Australia’s cashed-up industry super funds are ready to forge a long-term social contract with the government and business to channel billions into in nation-building, according to an industry expert.
Speaking at the 2018 Australian Institute of Superannuation Trustees conference, Garry Weaven, chair of IFM Investors, highlighted five industries, including housing, infrastructure, agriculture, debt and new industries, such as renewable energy, as areas in which industry super funds could be long-term investors.
Weaven said that, by 2030, Australia’s super savings would reach AUD6trn (€3.7trn) – or three times the country’s GDP.
But Weaven, one of the architects of Australia’s superannuation system, said industry funds were not able to invest because the policy settings are not right in Australia.
Unless governments were prepared to collaborate with the sector, most of Australia’s super savings would be invested overseas.
Weaven said the sector was now at an “inflexion” point with a real opportunity to work with both the state and federal governments to invest in projects for the long-term interest of Australia.

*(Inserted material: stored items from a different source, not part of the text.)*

Computed values

| Crystal | Symmetry | Case | Method | Remark | Result | expt. |
|---|---|---|---|---|---|---|
| C15 GdFe2 | Fd-3m | - | GGA-PBEsol | - | volume 15.0 Å³/atom | - |
| eulytine-type BGO | - | - | AM05 | - | lattice constant a 10.568 Å | a = 10.524 Å (diffraction) |
| Zr2InC MAX phase | P63/mmc | - | SCAN | - | volume 18.3 Å³/atom | - |
| BiMn2O5 | Pbam | - | r²SCAN0 | - | theoretical least direct gap 3.88 eV | band gap 1.2 eV (approximate value) |
| β-lead difluoride | - | - | r²SCAN-L | - | energy of formation -2.49 eV/atom | formation enthalpy -675.99 kJ/mol (β, 298.15 K) |
| PtGd | No. 62 | - | revPBE+D3 | - | lattice constant a 6.918 Å; lattice constant b 4.510 Å; lattice constant c 5.537 Å | a = 7.088, b = 4.499, c = 5.591 Å (polycrystal, diffraction, on the paper's own axes) |
| B2 TiCo | Pm-3m | - | PBE0 | - | elastic constant C33 284 GPa; elastic constant C44 118 GPa; elastic constant C66 118 GPa | C44 68 GPa (rectangular parallelepiped resonance) |
| lanthanum hexaboride | No. 221 | - | GGA-PBEsol | - | volume 10.1 Å³/atom | volume 10.26 Å³/atom (diffraction) |
| chromite (FeCr2O4) | - | - | vdW-DF-cx | - | bulk modulus 191 GPa | bulk modulus 184.8 GPa (normal spinel, literature compression study) |
| double perovskite barium gadolinium niobate | No. 87 | - | HSE | - | lattice constant a 5.979 Å; lattice constant c 8.542 Å | a = 5.996, c = 8.515 Å (powder, 295 K, combined synchrotron X-ray and neutron Rietveld refinement) |
| strontium bismuth niobate | No. 36 | - | GGA-PBEsol | - | volume 13.7 Å³/atom | volume 13.53 Å³/atom (diffraction) |
| orthorhombic holmium orthoferrite | - | - | GGA-PBE | - | static permittivity 53.0 | - |
| rutile (titania) | - | - | vdW-DF-cx | - | bulk modulus 225 GPa | bulk modulus 216 GPa (rutile) |
| post-perovskite PtCaO3 | - | - | revTPSS | - | elastic constant C33 315 GPa; elastic constant C44 68.0 GPa; elastic constant C66 90.1 GPa | - |
| gray arsenic | - | - | rev-vdW-DF2 | - | lattice constant a 3.805 Å; lattice constant c 10.603 Å | a = 3.76, c = 10.555 Å (powder, 298 K) |
| Ruddlesden-Popper Zr2Ba3S7 | No. 136 | structure relaxed with r2SCAN+rVV10 | an optimally tuned hybrid with spin-orbit coupling | - | theoretical least direct gap 1.98 eV | band gap 1.28 eV (single crystal, 295 K, photoluminescence peak) |
| K3Cr2P3S12 | P21/c | on the r2SCAN+rVV10 structure | HLE17 | - | theoretical least direct gap 1.87 eV | - |
| anti-ReO3 cuprous nitride | - | - | r²SCAN, harmonic | without LO-TO splitting | top optical phonon 668 cm-1 | Cu3N (cubic anti-ReO3, Pm-3m): highest zone-centre phonon 629.1 cm⁻¹ (film, FTIR reflectivity and transmissivity) |
| wurtzite beryllia | - | - | RPBE | - | static permittivity 7.6 | static permittivity 6.7 (ceramic) |
| orthorhombic IrV | - | - | DFT-LDA | - | spin moment of V 0.00 μB | - |
| monoclinic Sn5Cu6 | - | - | PBE0 | - | bulk modulus 88 GPa | bulk modulus 84.4 GPa (ultrasonic pulse-echo) |
| UN | Fm-3m | - | revPBE | - | net moment 0.69 μB/atom | - |
| gallium(III) arsenide | - | - | vdW-DF3-opt2 | - | bulk modulus 64 GPa | bulk modulus 75 GPa (cubic) |
| trititanic acid | No. 12 | structure relaxed with r2SCAN+rVV10 | r²SCANh | - | theoretical band gap 4.44 eV | Ti3O5(OH)2 (layered trititanate, C2/m): band gap 3.65 eV (nanostructure, UV-vis diffuse reflectance) |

Simulation summary

Compound; Symmetry; Case; experiment; Functional; Result
Ta2W3N5; Cm; -1.5% biaxial strain parallel to (010); -; r2SCAN; "DOS within ~0.2 eV of EF 0.417 states/eV per atom; total energy per atom referenced to zero strain 12.49 meV/atom; mean in-plane stress σ∥ (positive = tensile) -12.69 GPa"
2H-tungsten diselenide; -; -; volume 20.26 Å³/atom (diffraction); rVV10; mean atomic volume 21.5 A^3/atom
Ni4CdGe; P-6m2; -; -; LAK; theoretical energy gap 0.00 eV
ordered Ge0.75Si0.25O2; C2; uniaxially strained by +3% along [100], zero transverse strain; -; PBE; "total energy per atom referenced to zero strain 1.596 meV/atom; uniaxial normal stress (compression negative) 1.338 GPa"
Calculated properties

compound, space group, case, theory, "p-type Seebeck coefficient S (CRTA, p = 10²⁰ cm⁻³, T = 600 K) [μV K⁻¹]", p-type conductivity mass at 600 K and a doping level of 10²⁰ cm⁻³ [m0], complexity factor Nv*K* at a hole doping level of 10²⁰ cm⁻³ and T = 600 K, "(S²σ)_max for hole doping (CRTA, τ = 10 fs, T = 600 K) [μW/(cm K²)]", maximum p-type power factor along the best axis at 600 K (τ = 10 fs) [μW/(cm K²)], "thermoelectric power factor (PF) anisotropy ratio, best/worst axis, with hole doping optimised for the best axis (T = 600 K)"
Y2GeCl2, "R-3m, No. 166", "temperature: 600, bands: hse06, doping: 20", "Boltzmann transport at a constant relaxation time (r2SCAN's bands fitted to HSE06's, with spin-orbit coupling)", 252, 1.18, 1.6, 23.0, 34.6, 673.1
lead monotelluride, "P6_3/mmc, No. 194", "temperature: 600, bands: hse06, doping: 20", "Boltzmann transport at a constant relaxation time (r2SCAN's bands fitted to HSE06's, with spin-orbit coupling)", 171, 0.30, 4.3, 45.5, 93.4, 3.9
Li4CaAs2, "P6_3/mmc, No. 194", "temperature: 600, bands: hse06, doping: 20", "Boltzmann transport at a constant relaxation time (r2SCAN's bands fitted to HSE06's, with spin-orbit coupling)", 168, 0.81, 0.9, 15.7, 18.7, 1.7
K3Au3Sb2, R-3m, "temperature: 600, bands: hse06, doping: 20", "Boltzmann transport at a constant relaxation time (r2SCAN's bands fitted to HSE06's, with spin-orbit coupling)", 231, 0.68, 2.8, 44.0, 79.4, 2.8
K2NaCu3As2, "R-3m, No. 166", "temperature: 600, bands: hse06, doping: 20", "Boltzmann transport at a constant relaxation time (r2SCAN's bands fitted to HSE06's, with spin-orbit coupling)", 394, 1.75, 4.8, 60.2, 95.2, 2.2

He said the government and the super funds were already working together on infrastructure projects and the same partnership could be extended to community or social housing.
Weaven said governments could set policies to foster an environment to help deliver stable long-term returns investing into social housing by making land available for large-scale residential and affordable housing projects.
On debt, he said there was a market of around AUD95bn today which required alternative financing.
Industry super could work with banks to make the capital available to Australian companies, he said.
On agriculture, Weaven said returns were currently poor because of lack of scale. But that could change if the government could work with super funds to establish scale and vertically integrate with downstream agribusiness activities in Australia and overseas markets.
On growth industry, he said the government could also better collaborate with the super industry to develop innovative industry policy in areas such as electric cars and large scale green energy projects.
“The cost curves for wind and solar energy and large-scale battery storage are such that there can be virtual certainty that they will increasingly displace fossil fuels, said Weaven.